Abstract
The cloud revolution is truly a revolution - the way we work, learn and even play is very different now than it was just 10 or 15 years and will probably be a lot more different in 10 or 15 years. With this in mind, let's look at 10 ways the cloud will (and to a large degree already has) changed the world.
Sample
One of the most common and visible ways that the Internet affects us is in entertainment, so let’s start with how we play.
We’ll begin with audio. Almost 100 years ago, you got whatever a handful of broadcasters chose to put on the radio, and if you weren’t listening when it was broadcast, you missed it. You might have had a few records to listen to for music, but that was about it. Records got scratched, skipped and weren’t very portable. Not much changed until the 1960s with eight-track tapes, which were more portable, but by today’s standards pretty large. In the ’70s and ’80s cassette tapes became much more popular, but you couldn’t skip between songs easily and the tape would occasionally come out of the case and get wrapped around the internals of the player. Not fun! Cassettes were smaller and lighter and much more portable, but they still required a (relatively) large player, at least by today’s standards.
The next big revolution was the CD-much smaller and lighter than records, though a little larger than tapes. CDs could skip between tracks instantly and play in high definition. Things changed again in 2001 with the introduction of the iPod. It could hold thousands of songs and fit in the palm of your hand, and the battery would last for many hours. This was a huge improvement! Nevertheless, who has an iPod today? We stream music over the Internet from a variety of sources like iTunes Radio, AccuRadio, Rhapsody, Spotify or Google Music, to name just a few. CD collections have become a rarity as we can store all the music in the cloud. It’s possible to maintain an active music library of millions of songs for less than $10 a month.
Video was much the same, starting with broadcast TV in the 1930s. Reception often wasn’t good, necessitating either rabbit ears on top of the TV or an unsightly antenna on the roof. You still had to be home and watching when your TV show came on. In the 1940s, those who lived where TV reception was poor began to put big antennas on a hill and then run cable to a bunch of homes-the start of the cable TV industry. In the 1980s and ’90s, cable TV channels multiplied rapidly, providing ever more variety of programming to watch. Still you had to be watching when your show was on, unless you had a VCR, but even then you had to know how to program the thing as well as when and what channel a show was on. That changed in the 2000s with the advent of the DVR, enabling you to record the shows you wanted to watch, and with its integration with the Internet, the DVR would know what shows were playing when and on which channel. This was much simpler and a big game changer.

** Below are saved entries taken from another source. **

Si 11.531 5.766 8.391
Si 0 9.609 8.391
Si 3.844 9.609 8.391
Si 7.687 9.609 8.391
Si 11.531 9.609 8.391
Ge 0 13.453 8.391
Ge 3.844 13.453 8.391
Si 7.687 13.453 8.391
Si 11.531 13.453 8.391
Si 7.633 3.845 9.737
Si 11.581 3.841 9.734
Si 7.678 11.53 9.74
Si 11.542 11.53 9.742
Si 7.659 0 9.761
Ge 11.562 -0.001 9.792
Si 15.347 0.026 9.775
Si 15.343 3.82 9.778
Si 3.858 3.869 9.77
Si 0.005 7.714 9.765
Si 3.865 7.691 9.753
Ge 7.659 7.686 9.795
Ge 11.551 7.69 9.779
Si 3.854 11.507 9.765
Si 15.364 11.503 9.768
Ge 3.876 15.372 9.844
Ge 9.607 3.835 11.047
Si 9.606 11.529 11.044
Si 1.883 0.011 11.104
Si 1.914 3.847 11.063
Si 1.934 7.694 11.065
Si 9.614 7.692 11.125
Si 1.923 11.522 11.066
Si 9.578 15.369 11.085
Si 13.485 0.011 11.235
Si 5.757 3.846 11.18
Si 13.444 3.816 11.201
Si 5.728 7.691 11.209
Ge 13.499 7.71 11.249
Ge 13.448 11.524 11.224
Ge 5.774 11.552 11.216
Si 5.812 15.353 11.25
Si 1.91 1.941 12.401
Si 9.612 1.903 12.409
Si 1.906 5.768 12.387
Si 9.673 5.763 12.411
Si 1.919 9.608 12.403
Si 9.654 9.629 12.408
Si 1.916 13.448 12.389
Si 9.596 13.439 12.376
Ge 5.742 1.935 12.642
Si 13.422 1.921 12.621
Ge 5.73 5.766 12.634
Si 13.488 13.478 12.622
Ge 13.442 5.726 12.679
Ge 5.767 9.583 12.687
Si 13.435 9.619 12.699
Si 5.787 13.467 12.675
Ge 0.069 1.942 13.925
Si 11.424 1.925 13.889
Si 3.695 1.955 13.904
Si 0.126 5.766 13.913
Si 3.689 5.766 13.909
Ge 7.823 5.765 13.922
Si 11.42 9.528 13.948
Si 0.1 9.612 13.895
Si 3.703 9.59 13.933
Si 7.843 9.637 13.928
Si 0.108 13.447 13.888
Si 7.82 13.431 13.907
Ge 11.451 13.449 13.889
Si 3.736 13.465 13.87
Ge 7.802 1.901 13.961
Si 11.41 5.84 13.963
Si 8.776 7.717 14.884
Si 10.835 0.017 15.136
Si 3.119 3.858 15.146
Si 10.923 3.86 15.133
Si 0.684 7.696 15.128
Si 3.083 7.676 15.135
Si 0.664 11.532 15.122
Si 8.464 11.539 15.144
Si 10.866 11.487 15.129
Si 0.682 15.349 15.138
Ge 3.121 0.006 15.154
Ge 8.492 3.841 15.248
Si 0.721 3.878 15.171
Ge 3.102 11.552 15.155
Si 8.436 15.319 15.163
Si 11.072 7.692 15.432
H 11.394 0.012 16.521
H 11.495 3.811 16.511
H 3.695 3.86 16.524
H 0.142 7.693 16.519
H 3.612 7.657 16.534
H 0.115 11.539 16.51
H 7.919 11.542 16.535
H 11.389 11.531 16.528
H 0.137 15.331 16.527
H 0.178 3.89 16.561
H 6.03 6.342 16.579
H 8.109 7.695 16.565
H 3.633 11.605 16.595
H 7.901 15.294 16.556
H 3.693 15.367 16.579
H 7.923 3.88 16.677
H 5.544 10.066 16.69
Ge 6.85 7.269 17.463
Ge 5.822 9.366 18.009
H 7.509 6.497 18.6
H 4.529 9.12 18.771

Today, we watch “TV” on many devices that aren’t televisions, such as tablets, phones and computers. DVDs are now stored in the cloud and can be watched from any device. Even more disruptive to the old cable TV industry is streaming movies and TV shows over the Internet using services such as Netflix, Amazon Prime Video and Hulu, to name just a few. Video can now be watched on demand, not only when broadcast. This has led to a whole new term, “cord cutters”, for those who have gotten rid of cable to watch online only and save the monthly cost of cable (now around $125 a month on average).